Stocks sold off early on escalating trade tensions between the US and the EU, as the office of the US Trade Representative announced that it would be adding an additional $4 billion worth of European imports to a list of possible items to be taxed.  The selling ultimately gave way to buying with the only real news of the day being dovish rhetoric from BOE Chief Mark Carney and the US Woman’s Soccer Team’s win over England’s Lionesses.

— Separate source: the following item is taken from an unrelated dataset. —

Calculated properties

SrPb₂P₂ (space group R3̄m) / r2SCAN+rVV10 / hole effective mass in the ab plane 0.35 m_0 / effective mass of holes in the c direction 0.21 m_0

Stocks closed modestly higher with the S&P 500 closing up by +0.29% at a new high, the Dow Jones Industrial Average trading up by +0.26%, the Russell 2000 slipping by -0.58%, and the NASDAQ 100 climbing by +0.41%.  Bonds rallied and 10-year yields fell by -5 basis points to 1.97% bringing the almost-forgotten inverted 3-month/10-year yield curve to -22 basis points.  Crude oil fell by -4.81% despite the OPEC+ supply cut agreement, as many analysts believe that demand will continue to wane.




– ADP Employment Change is expected to show +140k new jobs created compared to last month’s 27k.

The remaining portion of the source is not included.